• [Work instruction]
From the entries, filter out every line that lacks "heat" and copy the rest.

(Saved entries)
BEGIN

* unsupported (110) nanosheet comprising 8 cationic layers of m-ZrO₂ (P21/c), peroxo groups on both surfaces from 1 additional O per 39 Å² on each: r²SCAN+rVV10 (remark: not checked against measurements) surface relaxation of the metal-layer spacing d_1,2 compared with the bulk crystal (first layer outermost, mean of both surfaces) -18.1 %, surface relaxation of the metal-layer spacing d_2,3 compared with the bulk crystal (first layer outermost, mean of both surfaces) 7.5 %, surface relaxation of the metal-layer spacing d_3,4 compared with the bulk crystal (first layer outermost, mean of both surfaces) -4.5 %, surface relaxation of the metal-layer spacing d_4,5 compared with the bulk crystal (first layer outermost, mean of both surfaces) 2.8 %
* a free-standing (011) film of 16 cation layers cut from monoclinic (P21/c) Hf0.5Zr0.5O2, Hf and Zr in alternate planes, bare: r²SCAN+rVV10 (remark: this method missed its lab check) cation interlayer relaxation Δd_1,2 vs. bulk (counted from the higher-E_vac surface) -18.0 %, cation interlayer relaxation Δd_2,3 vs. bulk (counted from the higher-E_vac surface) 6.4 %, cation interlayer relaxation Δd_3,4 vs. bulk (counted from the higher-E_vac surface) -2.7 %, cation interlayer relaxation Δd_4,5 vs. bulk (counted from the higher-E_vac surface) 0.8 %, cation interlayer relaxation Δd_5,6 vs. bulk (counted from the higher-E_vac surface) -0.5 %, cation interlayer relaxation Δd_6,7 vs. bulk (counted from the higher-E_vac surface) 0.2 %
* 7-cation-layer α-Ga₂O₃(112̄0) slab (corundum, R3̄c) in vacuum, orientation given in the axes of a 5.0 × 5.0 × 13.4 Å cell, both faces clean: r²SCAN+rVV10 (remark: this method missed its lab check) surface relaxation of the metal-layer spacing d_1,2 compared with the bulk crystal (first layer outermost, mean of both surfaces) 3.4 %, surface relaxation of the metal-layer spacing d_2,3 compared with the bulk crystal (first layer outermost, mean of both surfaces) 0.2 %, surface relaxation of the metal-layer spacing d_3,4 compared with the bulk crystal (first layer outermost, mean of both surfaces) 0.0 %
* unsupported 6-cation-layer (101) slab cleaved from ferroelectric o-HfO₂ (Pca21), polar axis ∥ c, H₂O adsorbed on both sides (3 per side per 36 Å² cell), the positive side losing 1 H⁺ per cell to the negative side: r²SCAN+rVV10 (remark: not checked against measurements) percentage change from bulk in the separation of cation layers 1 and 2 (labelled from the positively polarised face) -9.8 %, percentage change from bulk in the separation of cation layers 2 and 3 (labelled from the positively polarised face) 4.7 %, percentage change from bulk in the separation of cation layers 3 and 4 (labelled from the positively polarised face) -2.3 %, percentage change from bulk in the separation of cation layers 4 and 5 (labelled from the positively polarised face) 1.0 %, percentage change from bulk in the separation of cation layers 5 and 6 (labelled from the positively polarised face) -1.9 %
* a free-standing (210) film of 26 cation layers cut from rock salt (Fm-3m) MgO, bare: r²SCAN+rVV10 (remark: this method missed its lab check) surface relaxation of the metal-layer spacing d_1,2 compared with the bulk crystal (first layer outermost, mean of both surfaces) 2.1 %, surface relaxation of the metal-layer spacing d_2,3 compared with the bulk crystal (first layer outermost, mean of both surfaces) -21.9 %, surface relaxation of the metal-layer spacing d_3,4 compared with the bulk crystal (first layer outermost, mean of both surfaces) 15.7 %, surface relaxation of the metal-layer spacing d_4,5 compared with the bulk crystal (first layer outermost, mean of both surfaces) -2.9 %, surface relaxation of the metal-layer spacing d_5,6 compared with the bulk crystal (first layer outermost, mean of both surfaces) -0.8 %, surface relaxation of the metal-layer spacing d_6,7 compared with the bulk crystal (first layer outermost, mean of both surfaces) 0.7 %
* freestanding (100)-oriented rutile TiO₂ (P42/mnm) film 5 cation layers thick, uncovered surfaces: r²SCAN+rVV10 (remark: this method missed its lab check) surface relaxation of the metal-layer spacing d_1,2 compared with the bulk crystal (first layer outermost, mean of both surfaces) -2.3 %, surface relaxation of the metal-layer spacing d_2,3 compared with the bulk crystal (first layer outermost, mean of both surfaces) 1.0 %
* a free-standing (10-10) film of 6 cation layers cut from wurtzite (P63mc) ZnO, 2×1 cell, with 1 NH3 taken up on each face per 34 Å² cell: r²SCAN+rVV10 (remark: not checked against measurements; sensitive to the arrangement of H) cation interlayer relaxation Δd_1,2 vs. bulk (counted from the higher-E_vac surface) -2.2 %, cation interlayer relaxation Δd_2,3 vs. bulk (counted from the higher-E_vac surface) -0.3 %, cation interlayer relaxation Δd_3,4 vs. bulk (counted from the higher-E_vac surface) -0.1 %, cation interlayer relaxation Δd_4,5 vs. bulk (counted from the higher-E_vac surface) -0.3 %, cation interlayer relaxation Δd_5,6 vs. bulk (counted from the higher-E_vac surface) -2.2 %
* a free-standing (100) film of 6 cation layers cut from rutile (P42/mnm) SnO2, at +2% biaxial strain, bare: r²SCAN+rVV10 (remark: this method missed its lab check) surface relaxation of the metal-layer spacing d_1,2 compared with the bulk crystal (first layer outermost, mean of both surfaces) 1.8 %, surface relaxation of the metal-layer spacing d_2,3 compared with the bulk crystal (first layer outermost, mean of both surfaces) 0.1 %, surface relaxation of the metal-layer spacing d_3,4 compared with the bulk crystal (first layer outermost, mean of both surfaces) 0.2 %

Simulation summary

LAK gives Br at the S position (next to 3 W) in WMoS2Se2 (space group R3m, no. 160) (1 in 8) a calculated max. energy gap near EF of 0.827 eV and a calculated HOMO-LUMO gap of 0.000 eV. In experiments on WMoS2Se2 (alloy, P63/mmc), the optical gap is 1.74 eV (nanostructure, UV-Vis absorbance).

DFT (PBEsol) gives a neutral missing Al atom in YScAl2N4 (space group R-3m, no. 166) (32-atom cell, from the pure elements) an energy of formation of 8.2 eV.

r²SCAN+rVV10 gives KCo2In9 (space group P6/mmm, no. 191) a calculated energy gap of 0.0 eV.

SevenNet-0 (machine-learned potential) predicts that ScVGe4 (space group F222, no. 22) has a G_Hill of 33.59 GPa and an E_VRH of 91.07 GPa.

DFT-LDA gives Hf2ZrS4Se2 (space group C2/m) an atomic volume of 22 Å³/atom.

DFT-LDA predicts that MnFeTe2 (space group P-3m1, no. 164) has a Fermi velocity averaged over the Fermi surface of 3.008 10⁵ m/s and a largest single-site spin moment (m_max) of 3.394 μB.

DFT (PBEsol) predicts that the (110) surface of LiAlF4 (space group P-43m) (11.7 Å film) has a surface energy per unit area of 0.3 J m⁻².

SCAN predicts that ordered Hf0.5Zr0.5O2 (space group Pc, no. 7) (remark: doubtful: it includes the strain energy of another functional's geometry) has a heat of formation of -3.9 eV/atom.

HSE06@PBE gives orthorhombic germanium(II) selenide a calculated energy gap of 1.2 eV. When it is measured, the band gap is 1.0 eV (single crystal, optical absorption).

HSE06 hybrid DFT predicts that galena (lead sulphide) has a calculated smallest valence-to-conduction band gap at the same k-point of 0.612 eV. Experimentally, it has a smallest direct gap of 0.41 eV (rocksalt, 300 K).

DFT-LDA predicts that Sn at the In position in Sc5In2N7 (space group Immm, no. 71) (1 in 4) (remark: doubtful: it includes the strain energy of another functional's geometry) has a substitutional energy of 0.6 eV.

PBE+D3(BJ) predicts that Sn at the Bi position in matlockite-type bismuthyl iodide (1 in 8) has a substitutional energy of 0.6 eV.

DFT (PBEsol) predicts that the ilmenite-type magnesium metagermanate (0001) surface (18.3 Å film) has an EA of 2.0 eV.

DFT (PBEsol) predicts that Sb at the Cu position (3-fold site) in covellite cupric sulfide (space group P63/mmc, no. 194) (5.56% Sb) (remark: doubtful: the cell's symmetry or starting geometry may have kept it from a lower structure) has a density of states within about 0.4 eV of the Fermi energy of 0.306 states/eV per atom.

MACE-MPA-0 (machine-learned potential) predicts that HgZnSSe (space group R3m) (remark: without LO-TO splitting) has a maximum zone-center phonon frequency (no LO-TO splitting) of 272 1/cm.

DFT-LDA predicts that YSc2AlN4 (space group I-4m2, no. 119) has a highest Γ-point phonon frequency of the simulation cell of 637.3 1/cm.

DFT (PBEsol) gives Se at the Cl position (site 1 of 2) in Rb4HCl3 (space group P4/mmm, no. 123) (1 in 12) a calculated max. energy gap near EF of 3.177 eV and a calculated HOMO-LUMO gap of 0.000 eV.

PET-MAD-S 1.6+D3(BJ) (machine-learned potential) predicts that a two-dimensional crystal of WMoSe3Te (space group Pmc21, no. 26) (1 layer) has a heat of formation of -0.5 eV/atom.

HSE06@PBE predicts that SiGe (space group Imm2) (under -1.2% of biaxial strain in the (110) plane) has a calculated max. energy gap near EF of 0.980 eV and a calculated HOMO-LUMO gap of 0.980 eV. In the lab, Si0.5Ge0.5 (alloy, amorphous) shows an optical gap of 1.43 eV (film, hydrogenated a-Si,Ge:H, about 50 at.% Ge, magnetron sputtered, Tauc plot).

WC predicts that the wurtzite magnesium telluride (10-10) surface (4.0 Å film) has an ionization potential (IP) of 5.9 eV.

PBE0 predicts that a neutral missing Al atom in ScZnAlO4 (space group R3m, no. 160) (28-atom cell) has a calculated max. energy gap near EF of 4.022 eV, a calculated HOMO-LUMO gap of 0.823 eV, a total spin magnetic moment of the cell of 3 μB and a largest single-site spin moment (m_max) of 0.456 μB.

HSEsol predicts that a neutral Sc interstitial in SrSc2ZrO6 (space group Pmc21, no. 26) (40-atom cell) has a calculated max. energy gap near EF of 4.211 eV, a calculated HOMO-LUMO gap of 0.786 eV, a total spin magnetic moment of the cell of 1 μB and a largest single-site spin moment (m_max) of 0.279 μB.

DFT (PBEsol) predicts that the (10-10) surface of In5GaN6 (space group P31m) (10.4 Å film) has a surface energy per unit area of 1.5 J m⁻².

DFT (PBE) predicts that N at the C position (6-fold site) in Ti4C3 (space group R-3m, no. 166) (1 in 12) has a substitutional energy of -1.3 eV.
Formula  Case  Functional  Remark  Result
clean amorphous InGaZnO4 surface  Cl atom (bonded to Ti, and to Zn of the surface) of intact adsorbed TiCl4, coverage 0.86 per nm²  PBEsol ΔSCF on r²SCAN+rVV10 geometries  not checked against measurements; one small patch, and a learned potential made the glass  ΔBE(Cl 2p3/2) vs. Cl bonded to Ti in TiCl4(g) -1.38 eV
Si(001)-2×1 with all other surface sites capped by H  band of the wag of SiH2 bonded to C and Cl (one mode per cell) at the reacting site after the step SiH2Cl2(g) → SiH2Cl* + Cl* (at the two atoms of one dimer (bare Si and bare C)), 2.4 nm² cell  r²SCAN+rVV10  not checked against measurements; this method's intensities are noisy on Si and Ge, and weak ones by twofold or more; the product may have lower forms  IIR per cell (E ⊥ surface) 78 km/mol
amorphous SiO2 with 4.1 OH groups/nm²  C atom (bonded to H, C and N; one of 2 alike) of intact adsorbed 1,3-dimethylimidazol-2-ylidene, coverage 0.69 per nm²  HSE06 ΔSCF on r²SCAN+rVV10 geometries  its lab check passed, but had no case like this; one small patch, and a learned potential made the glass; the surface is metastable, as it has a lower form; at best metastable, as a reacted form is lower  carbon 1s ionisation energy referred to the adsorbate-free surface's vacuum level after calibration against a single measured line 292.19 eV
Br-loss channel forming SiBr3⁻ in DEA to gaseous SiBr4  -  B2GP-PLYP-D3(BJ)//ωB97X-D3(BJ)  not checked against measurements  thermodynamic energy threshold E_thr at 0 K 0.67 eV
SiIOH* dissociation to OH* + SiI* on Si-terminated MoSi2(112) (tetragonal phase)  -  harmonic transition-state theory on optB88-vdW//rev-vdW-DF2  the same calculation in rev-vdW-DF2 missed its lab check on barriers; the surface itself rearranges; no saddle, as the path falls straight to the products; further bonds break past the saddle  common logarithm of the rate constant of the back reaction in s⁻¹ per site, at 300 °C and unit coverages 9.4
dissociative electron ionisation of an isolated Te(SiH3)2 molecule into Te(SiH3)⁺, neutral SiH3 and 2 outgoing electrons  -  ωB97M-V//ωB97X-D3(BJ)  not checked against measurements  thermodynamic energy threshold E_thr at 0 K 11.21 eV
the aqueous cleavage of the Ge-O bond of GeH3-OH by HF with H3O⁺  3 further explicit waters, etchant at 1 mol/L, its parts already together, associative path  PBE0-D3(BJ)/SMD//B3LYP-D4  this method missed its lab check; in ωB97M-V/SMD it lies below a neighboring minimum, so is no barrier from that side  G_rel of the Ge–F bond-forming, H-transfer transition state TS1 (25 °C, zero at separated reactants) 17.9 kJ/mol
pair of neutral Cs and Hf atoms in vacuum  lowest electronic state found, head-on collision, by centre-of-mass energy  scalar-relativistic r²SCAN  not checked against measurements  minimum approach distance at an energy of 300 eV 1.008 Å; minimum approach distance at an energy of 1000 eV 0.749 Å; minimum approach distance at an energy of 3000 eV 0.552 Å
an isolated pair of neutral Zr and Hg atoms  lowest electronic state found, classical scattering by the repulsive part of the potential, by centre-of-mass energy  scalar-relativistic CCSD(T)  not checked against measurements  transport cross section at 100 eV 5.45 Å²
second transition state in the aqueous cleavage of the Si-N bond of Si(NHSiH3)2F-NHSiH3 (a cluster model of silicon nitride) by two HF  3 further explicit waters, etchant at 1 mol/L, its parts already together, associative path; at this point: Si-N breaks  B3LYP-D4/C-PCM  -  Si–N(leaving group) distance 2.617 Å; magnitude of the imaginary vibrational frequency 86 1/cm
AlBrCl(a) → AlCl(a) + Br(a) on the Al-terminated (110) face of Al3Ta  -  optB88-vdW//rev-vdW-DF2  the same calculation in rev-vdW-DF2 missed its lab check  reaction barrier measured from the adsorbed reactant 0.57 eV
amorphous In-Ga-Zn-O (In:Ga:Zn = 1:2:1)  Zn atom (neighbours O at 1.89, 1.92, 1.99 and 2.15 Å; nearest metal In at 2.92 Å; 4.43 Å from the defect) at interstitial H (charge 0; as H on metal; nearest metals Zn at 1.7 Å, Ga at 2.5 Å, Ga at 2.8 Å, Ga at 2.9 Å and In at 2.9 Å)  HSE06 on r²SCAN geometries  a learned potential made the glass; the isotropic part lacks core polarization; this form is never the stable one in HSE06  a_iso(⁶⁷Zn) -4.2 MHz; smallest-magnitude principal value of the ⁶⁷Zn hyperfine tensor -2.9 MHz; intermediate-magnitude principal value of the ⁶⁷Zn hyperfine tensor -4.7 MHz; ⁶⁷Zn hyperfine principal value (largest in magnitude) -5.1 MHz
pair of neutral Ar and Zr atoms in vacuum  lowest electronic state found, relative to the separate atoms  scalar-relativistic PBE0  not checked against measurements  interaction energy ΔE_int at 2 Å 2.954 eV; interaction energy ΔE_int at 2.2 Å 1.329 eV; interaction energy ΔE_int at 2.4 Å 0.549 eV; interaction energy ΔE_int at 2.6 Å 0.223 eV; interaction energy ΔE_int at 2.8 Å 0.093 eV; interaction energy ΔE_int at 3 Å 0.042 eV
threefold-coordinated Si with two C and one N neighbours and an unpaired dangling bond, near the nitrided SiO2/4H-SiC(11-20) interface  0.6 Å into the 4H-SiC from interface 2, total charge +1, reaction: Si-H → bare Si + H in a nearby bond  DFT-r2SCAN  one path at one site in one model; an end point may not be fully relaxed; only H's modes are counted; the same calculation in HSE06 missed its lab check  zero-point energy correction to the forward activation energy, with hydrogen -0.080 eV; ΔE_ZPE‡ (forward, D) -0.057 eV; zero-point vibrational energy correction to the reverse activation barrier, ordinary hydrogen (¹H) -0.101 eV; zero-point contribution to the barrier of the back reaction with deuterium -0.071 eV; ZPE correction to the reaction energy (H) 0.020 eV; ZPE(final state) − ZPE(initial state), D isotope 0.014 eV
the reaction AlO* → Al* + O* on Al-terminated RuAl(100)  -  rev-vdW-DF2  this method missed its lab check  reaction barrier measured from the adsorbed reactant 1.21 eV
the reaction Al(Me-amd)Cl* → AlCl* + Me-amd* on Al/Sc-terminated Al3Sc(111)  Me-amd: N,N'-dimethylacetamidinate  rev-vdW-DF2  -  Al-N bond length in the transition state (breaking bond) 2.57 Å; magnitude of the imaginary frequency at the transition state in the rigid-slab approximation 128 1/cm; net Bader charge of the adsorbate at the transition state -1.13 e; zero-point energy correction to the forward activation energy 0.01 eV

END

• [Solved exercise]
SCAN predicts that ordered Hf0.5Zr0.5O2 (space group Pc, no. 7) (remark: doubtful: it includes the strain energy of another functional's geometry) has a heat of formation of -3.9 eV/atom.
PET-MAD-S 1.6+D3(BJ) (machine-learned potential) predicts that a two-dimensional crystal of WMoSe3Te (space group Pmc21, no. 26) (1 layer) has a heat of formation of -0.5 eV/atom.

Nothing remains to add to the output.